### WHAT THE TASK REQUIRES
Set the whole listing down again without deviation.

#### INFORMATION PROVIDED ####

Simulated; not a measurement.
{"formula": "LiGaO2", "space_group": "R-3m", "property": "electric field gradients and quadrupole couplings", "method": {"name": "r²SCAN", "program": "dft", "known_error": "In our tests on 74 crystals, 83 quadrupole couplings of various elements lay typically 10% from the measured ones, and within 25% four times in five, though small ones can be far off."}, "notes": ["The gradients are for atoms at rest. Vzz is the tensor's principal value of largest size. A coupling is the size of eQVzz/h, for the isotope's tabulated quadrupole moment Q (Stone, IAEA, INDC(NDS)-0833, 2021).", "The remaining notes are on the crystal's structure and ground state.", "The measured crystal that matches it was made under high pressure, and may be only metastable at normal pressure.", "A real form can lie above another if it is made at high pressure or temperature. DFT can also misrank two forms, as r²SCAN puts rutile above anatase, and hcp Co above bcc.", "The gap in r²SCAN is typically 20 to 30% too narrow, by our tests."], "structure": {"cell": {"a": 2.908, "c": 14.408}, "sites": [["Li", "3a", 0, 0, 0], ["Ga", "3b", 0, 0, 0.5], ["O", "6c", 0, 0, 0.2415]], "relaxed_in": "r²SCAN", "starting_structure": "a measured one from the Crystallography Open Database"}, "values": {"sites": {"Li": {"Vzz_1e21_V_per_m2": 0.041, "asymmetry": 0.0, "isotope": "7Li", "quadrupole_coupling_size_MHz": 0.04, "highest_NQR_line_MHz": 0.02}, "Ga": {"Vzz_1e21_V_per_m2": 1.6, "asymmetry": 0.0, "Vzz_axis": "along c", "isotope": "69Ga", "quadrupole_coupling_size_MHz": 6.61, "highest_NQR_line_MHz": 3.31}, "O": {"Vzz_1e21_V_per_m2": -2.15, "asymmetry": 0.0, "isotope": "17O", "quadrupole_coupling_size_MHz": 1.33, "highest_NQR_line_MHz": 0.4}}}, "measured": ["Measured on LiGaO2 (Pna21): field gradient asymmetry 0.37 (for Ga, by solid-state NMR, on a powder).", "Measured on LiGaO2 (Pna21): quadrupole coupling 6.17 MHz (for Ga, for ⁶⁹Ga, by solid-state NMR, on a powder)."], "ground_state": {"method": "r²SCAN", "program": "dft", "energy_above_hull_meV_per_atom": 38, "magnetic_order": "none"}, "notes_on_the_results": {"notes": ["By Löwdin's projections, Ga's p orbital along the axis of Vzz holds 0.47 electrons, and the two across it 0.44 each on average. These counts move charge from anions to cations, so they compare only between sites with like neighbours, and to about 0.03 electron. In our tests an imbalance of under 0.2 electron followed the gradient poorly.", "The remaining notes are on the crystal's structure and ground state.", "The crystal lies 38 meV per atom above another structure of this formula, a measured one (COD 1526802) in space group Pna2_1."]}, "run_times": {"this_property": ["r²SCAN single point with electric field gradients (4 atoms, 1,323 k-points): 4 s on 4 vCPUs (AMD EPYC).", "r²SCAN single point (4 atoms, 1,323 k-points): 4 s on 4 vCPUs (AMD EPYC).", "Together these used 32 vCPU-seconds."]}}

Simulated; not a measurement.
{"formula": "Mn4SnS8", "space_group": "R-3m", "property": "magnetic moments under pressure", "method": {"name": "r²SCAN, from cells of slightly less and more volume with the shape and atoms relaxed, at 0 K", "program": "dft", "known_error": "In our tests of r²SCAN on three strongly magnetic metals, the net moment's fall with pressure was within 12% of the measured one in two of them, but three times too small in YFe₂, and in 29 crystals whose d ln m/d ln V was 1 or more, another meta-GGA found no magnetic order in half, and typically differed by a factor of two in the rest."}, "notes": ["The values leave out spin–orbit coupling.", "The remaining notes are on the crystal's structure and ground state.", "Without a U, r²SCAN can turn an insulating sulfide or selenide with moments into a metal, as r²SCAN did GaV₄S₈ in our tests, though most such metals had no gap in HSE06 either.", "r²SCAN can give a metal moments that are too large, or that the real one lacks, and can choose the wrong order."], "structure": {"cell": {"a": 6.968, "c": 19.128}, "sites": [["Mn", "3a", 0, 0, 0], ["Mn", "9e", 0.5, 0, 0], ["Sn", "3b", 0, 0, 0.5], ["S", "6c", 0, 0, 0.2668], ["S", "18h", 0.1637, 0.8363, 0.596]], "relaxed_in": "r²SCAN", "starting_structure": "a calculated one from the Alexandria database"}, "values": {"log_moment_slope_with_log_volume": 0.36, "hydrostatic_bulk_modulus_GPa": 39.0}, "ground_state": {"method": "r²SCAN", "program": "dft", "energy_above_hull_meV_per_atom": 66, "magnetic_order": "ferromagnetic"}, "notes_on_the_results": {"notes": ["With 2% less and more volume (steps of 0.02 in ln V), and the shape and atoms relaxed, in the same magnetic order, the pressure changes by +0.80 and −0.76 GPa, which is a bulk modulus of 39.0 GPa. Each 1% of volume changes a by 0.20% and c by 0.60%.", "The integral of the spin density's size, which is 1.25 μB per atom, changes by −0.70% when squeezed and by +0.73% when stretched, so d ln m/d ln V is 0.36. The net moment changes by +0.015 and −0.001 μB per formula unit."]}, "run_times": {"this_property": ["r²SCAN relaxation in a fixed cell, 7 runs (13 atoms, 7×7×7 k-mesh, spin-polarised): from 15 s (1 step) to 28 s (4 steps) on 16 vCPUs (AMD EPYC), summing to 2.5 min."]}}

####

### SOLUTION TO THIS TASK
Simulated; not a measurement.
{"formula": "LiGaO2", "space_group": "R-3m", "property": "electric field gradients and quadrupole couplings", "method": {"name": "r²SCAN", "program": "dft", "known_error": "In our tests on 74 crystals, 83 quadrupole couplings of various elements lay typically 10% from the measured ones, and within 25% four times in five, though small ones can be far off."}, "notes": ["The gradients are for atoms at rest. Vzz is the tensor's principal value of largest size. A coupling is the size of eQVzz/h, for the isotope's tabulated quadrupole moment Q (Stone, IAEA, INDC(NDS)-0833, 2021).", "The remaining notes are on the crystal's structure and ground state.", "The measured crystal that matches it was made under high pressure, and may be only metastable at normal pressure.", "A real form can lie above another if it is made at high pressure or temperature. DFT can also misrank two forms, as r²SCAN puts rutile above anatase, and hcp Co above bcc.", "The gap in r²SCAN is typically 20 to 30% too narrow, by our tests."], "structure": {"cell": {"a": 2.908, "c": 14.408}, "sites": [["Li", "3a", 0, 0, 0], ["Ga", "3b", 0, 0, 0.5], ["O", "6c", 0, 0, 0.2415]], "relaxed_in": "r²SCAN", "starting_structure": "a measured one from the Crystallography Open Database"}, "values": {"sites": {"Li": {"Vzz_1e21_V_per_m2": 0.041, "asymmetry": 0.0, "isotope": "7Li", "quadrupole_coupling_size_MHz": 0.04, "highest_NQR_line_MHz": 0.02}, "Ga": {"Vzz_1e21_V_per_m2": 1.6, "asymmetry": 0.0, "Vzz_axis": "along c", "isotope": "69Ga", "quadrupole_coupling_size_MHz": 6.61, "highest_NQR_line_MHz": 3.31}, "O": {"Vzz_1e21_V_per_m2": -2.15, "asymmetry": 0.0, "isotope": "17O", "quadrupole_coupling_size_MHz": 1.33, "highest_NQR_line_MHz": 0.4}}}, "measured": ["Measured on LiGaO2 (Pna21): field gradient asymmetry 0.37 (for Ga, by solid-state NMR, on a powder).", "Measured on LiGaO2 (Pna21): quadrupole coupling 6.17 MHz (for Ga, for ⁶⁹Ga, by solid-state NMR, on a powder)."], "ground_state": {"method": "r²SCAN", "program": "dft", "energy_above_hull_meV_per_atom": 38, "magnetic_order": "none"}, "notes_on_the_results": {"notes": ["By Löwdin's projections, Ga's p orbital along the axis of Vzz holds 0.47 electrons, and the two across it 0.44 each on average. These counts move charge from anions to cations, so they compare only between sites with like neighbours, and to about 0.03 electron. In our tests an imbalance of under 0.2 electron followed the gradient poorly.", "The remaining notes are on the crystal's structure and ground state.", "The crystal lies 38 meV per atom above another structure of this formula, a measured one (COD 1526802) in space group Pna2_1."]}, "run_times": {"this_property": ["r²SCAN single point with electric field gradients (4 atoms, 1,323 k-points): 4 s on 4 vCPUs (AMD EPYC).", "r²SCAN single point (4 atoms, 1,323 k-points): 4 s on 4 vCPUs (AMD EPYC).", "Together these used 32 vCPU-seconds."]}}

Simulated; not a measurement.
{"formula": "Mn4SnS8", "space_group": "R-3m", "property": "magnetic moments under pressure", "method": {"name": "r²SCAN, from cells of slightly less and more volume with the shape and atoms relaxed, at 0 K", "program": "dft", "known_error": "In our tests of r²SCAN on three strongly magnetic metals, the net moment's fall with pressure was within 12% of the measured one in two of them, but three times too small in YFe₂, and in 29 crystals whose d ln m/d ln V was 1 or more, another meta-GGA found no magnetic order in half, and typically differed by a factor of two in the rest."}, "notes": ["The values leave out spin–orbit coupling.", "The remaining notes are on the crystal's structure and ground state.", "Without a U, r²SCAN can turn an insulating sulfide or selenide with moments into a metal, as r²SCAN did GaV₄S₈ in our tests, though most such metals had no gap in HSE06 either.", "r²SCAN can give a metal moments that are too large, or that the real one lacks, and can choose the wrong order."], "structure": {"cell": {"a": 6.968, "c": 19.128}, "sites": [["Mn", "3a", 0, 0, 0], ["Mn", "9e", 0.5, 0, 0], ["Sn", "3b", 0, 0, 0.5], ["S", "6c", 0, 0, 0.2668], ["S", "18h", 0.1637, 0.8363, 0.596]], "relaxed_in": "r²SCAN", "starting_structure": "a calculated one from the Alexandria database"}, "values": {"log_moment_slope_with_log_volume": 0.36, "hydrostatic_bulk_modulus_GPa": 39.0}, "ground_state": {"method": "r²SCAN", "program": "dft", "energy_above_hull_meV_per_atom": 66, "magnetic_order": "ferromagnetic"}, "notes_on_the_results": {"notes": ["With 2% less and more volume (steps of 0.02 in ln V), and the shape and atoms relaxed, in the same magnetic order, the pressure changes by +0.80 and −0.76 GPa, which is a bulk modulus of 39.0 GPa. Each 1% of volume changes a by 0.20% and c by 0.60%.", "The integral of the spin density's size, which is 1.25 μB per atom, changes by −0.70% when squeezed and by +0.73% when stretched, so d ln m/d ln V is 0.36. The net moment changes by +0.015 and −0.001 μB per formula unit."]}, "run_times": {"this_property": ["r²SCAN relaxation in a fixed cell, 7 runs (13 atoms, 7×7×7 k-mesh, spin-polarised): from 15 s (1 step) to 28 s (4 steps) on 16 vCPUs (AMD EPYC), summing to 2.5 min."]}}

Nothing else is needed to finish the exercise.